Friday, Nov. 11, 1966
Tamer than the Image
In recent years, the American Stock Exchange has more than lived down its old scandal-tinted image, but Wall Street conservatives still regard the Amex as a place where speculators seek action in risky, low-priced shares. Last week, in the first study ever made of investors who actually buy and sell there, the American Exchange looked like quite a tame market place. Based on a survey of 8,000 stock trading deals last May 25--a relatively quiet day in the market--the A.S.E. reported that: > Institutions such as banks, insurance companies and pension funds--whose securities business has been heavily concentrated on the Big Board of the New York Stock Exchange--accounted for 11 % of Amex trading (compared with 31% in the latest survey of N.Y.S.E. investors). Individuals did 63% of Amex trading (as against 49% on the N.Y.S.E.) and members 26% (v. 20%). >Nearly 40% of the shares bought by the public were for long-term (six months or more) investment; only 23 1/2% were for such speculative purposes as resale within a month. By comparison, 59% of shares on the New York Exchange were bought for long-term holding, only 11% for quick resale. > 86% of Amex buyers had incomes of $10,000 a year or more while 84% of N.Y.S.E. stock buyers fell in that bracket.

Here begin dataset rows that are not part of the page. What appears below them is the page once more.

Benchmark for La5B2N6 (C2/m)

Volume
- lab: 15.60 Å³/atom (diffraction)
- calculated, DFT-r2SCAN: 15.58 Å³/atom
- calculated, r2SCAN+rVV10: 15.44 Å³/atom
- calculated, DFT-PBE: 15.65 Å³/atom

BaCu9Ge4 (I4/mcm): theory against experiment

Volume
- calculated, DFT-PBEsol: 14.39 Å³/atom
- calculated, DFT-r2SCAN: 14.67 Å³/atom
- measured: 14.91 Å³/atom (diffraction)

ReB4 (P63/mmc): calculated and measured properties

Lattice constant c
- calculated, r2SCAN+rVV10: 10.78 Å
- calculated, PBE0: 10.77 Å
- calculated, HSE06: 10.77 Å
- calculated, PBE: 10.83 Å
- calculated, BLYP: 10.86 Å
- calculated, vdW-DF3-opt2: 10.82 Å
- calculated, r2SCAN+D3: 10.76 Å
- calculated, r2SCAN+D4: 10.76 Å
- calculated, rVV10: 10.88 Å
- calculated, vdW-DF-cx: 10.82 Å
- calculated, r2SCAN: 10.78 Å
- calculated, revPBE: 10.86 Å
- calculated, vdW-DF2: 10.92 Å
- calculated, LDA: 10.72 Å
- expt.: 10.815 Å (hexagonal, puckered boron layers linked by B2 dumbbells, 300 K, synchrotron powder XRD)

Lattice constant a
- calculated, PBEsol: 2.915 Å
- calculated, HSEsol: 2.901 Å
- calculated, optB86b-vdW: 2.932 Å
- calculated, MS2: 2.91 Å
- calculated, PBE0: 2.912 Å
- calculated, PBE+D3: 2.91 Å
- calculated, rVV10: 2.946 Å
- calculated, LDA: 2.896 Å
- calculated, r2SCAN: 2.927 Å
- calculated, vdW-DF3-opt2: 2.926 Å
- calculated, revPBE: 2.947 Å
- calculated, HSE06: 2.913 Å
- calculated, r2SCAN+D4: 2.921 Å
- calculated, PBE: 2.935 Å
- expt.: 2.93 Å (hexagonal, puckered boron layers linked by B2 dumbbells, 300 K, synchrotron powder XRD)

How well do first-principles methods describe perovskite KNiF3 (Pm-3m)?

Grüneisen parameter at 300 K
- lab: 1.386 (perovskite, 298 K)
- calculated, r2SCAN+U, quasi-harmonic to first order: 1.34

Longitudinal speed of sound
- lab: 6.049 km/s (perovskite, 298 K, Hill average of measured single-crystal constants, ultrasonic pulse)
- calculated, r2SCAN+U: 6.1 km/s

Electronic dielectric constant
- lab: 2.14 (infrared reflectivity fit)
- lab: 2.3 (cubic perovskite)
- calculated, r2SCAN+U shifted to the HSE06 gap: 2.3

Mo3InTe3 (P63/m): theory against experiment

### Lattice constant a
| source | value | notes |
|---|---|---|
| measured | 9.381 Å | - |
| measured | 9.38 Å | - |
| measured | 9.326 Å | Tl2Mo6Se6 type, powder, X-ray diffraction |
| r2SCAN | 9.618 Å | calculated |
| PBE | 9.637 Å | calculated |
| PBEsol | 9.32 Å | calculated |
| LDA | 9.215 Å | calculated |

### Lattice constant c
| source | value | notes |
|---|---|---|
| measured | 4.59 Å | Tl2Mo6Se6 type, powder, X-ray diffraction |
| measured | 4.58 Å | - |
| PBE | 4.604 Å | calculated |
| r2SCAN | 4.591 Å | calculated |
| LDA | 4.534 Å | calculated |
| PBEsol | 4.563 Å | calculated |

### Band gap
| source | value | notes |
|---|---|---|
| measured | 0 eV | a metal, no gap |
| r2SCAN+rVV10 | 0.00 eV | calculated |
| PBEsol | 0.00 eV | calculated |
| HSE03 | 0.00 eV | calculated |
| HSE06 | 0.00 eV | calculated |
| AM05 | 0.00 eV | calculated |
| HSE06 with spin-orbit coupling | 0.00 eV | calculated |
| PW91 | 0.00 eV | calculated |
| r2SCAN | 0.00 eV | calculated |
| HSEsol | 0.00 eV | calculated |
| PBE | 0.00 eV | calculated |
| LDA | 0.00 eV | calculated |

Benchmark for weberite Pb2Sb2O7 (Ima2)

Volume. Calculations give 14.11 Å³/atom with PBEsol, 14.1 Å³/atom with HSE06, 13.99 Å³/atom with r2SCANh and 14.11 Å³/atom with r²SCAN. In the lab it is 13.93 Å³/atom (diffraction).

Eu3GaP3 (Cmce): calculated and measured properties

Volume. Calculations give 26.13 Å³/atom with PBE+U and 24.26 Å³/atom with r2SCAN+rVV10. Experiment gives 25.75 Å³/atom (diffraction).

PrSi2 (I41/amd): calculated and measured properties

### Density
| source | value | notes |
|---|---|---|
| DFT (PBE) | 5.16 g/cm³ | calculated |
| r2SCAN meta-GGA | 5.15 g/cm³ | calculated |
| experiment | 5.64 g/cm³ | β, X-ray |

Melting point: calculated and measured

### Mg2Pb (Fm-3m)
| source | value | notes |
|---|---|---|
| expt. | 550 °C, or 823 K | cubic |
| expt. | 551 °C, or 824 K | - |
| expt. | 549 °C, or 822 K | antifluorite, congruent |
| r²SCAN | 879.5 K | calculated |

### CsCl-type MgHg
| source | value | notes |
|---|---|---|
| expt. | 897 K | polycrystal, heating and cooling curves |
| expt. | 627 °C, or 900 K | - |
| expt. | 630 °C, or 903 K | congruent, approximate, thermal analysis |
| PET-MAD corrected by r2SCAN, by thermodynamic integration | 726 K | calculated |

### B1 NaCl
| source | value | notes |
|---|---|---|
| expt. | 1074 K | CRC Handbook value |
| r²SCAN | 1044 K | calculated |

### matlockite-type SrFCl (P4/nmm)
| source | value | notes |
|---|---|---|
| expt. | 1235 K | PbFCl type |
| expt. | 960 °C, or 1233 K | - |
| r²SCAN | 1128 K | calculated |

Among more predictable differences, the Amex study showed that individual buyers paid cash for only 51.7% of their shares, compared with 79% on the Big Board. People over 65 make up a smaller share of the A.S.E. market (8%) than at the N.Y.S.E. (15%), as do women (19% as against 26%). Geography seems to have little influence over which market investors use. The A.S.E. drew 32% of its volume from New York State as against 29% for the N.Y.S.E. The No. 2 source of business, California, accounted for 9.5% at the A.S.E., 9.4% on the Big Board.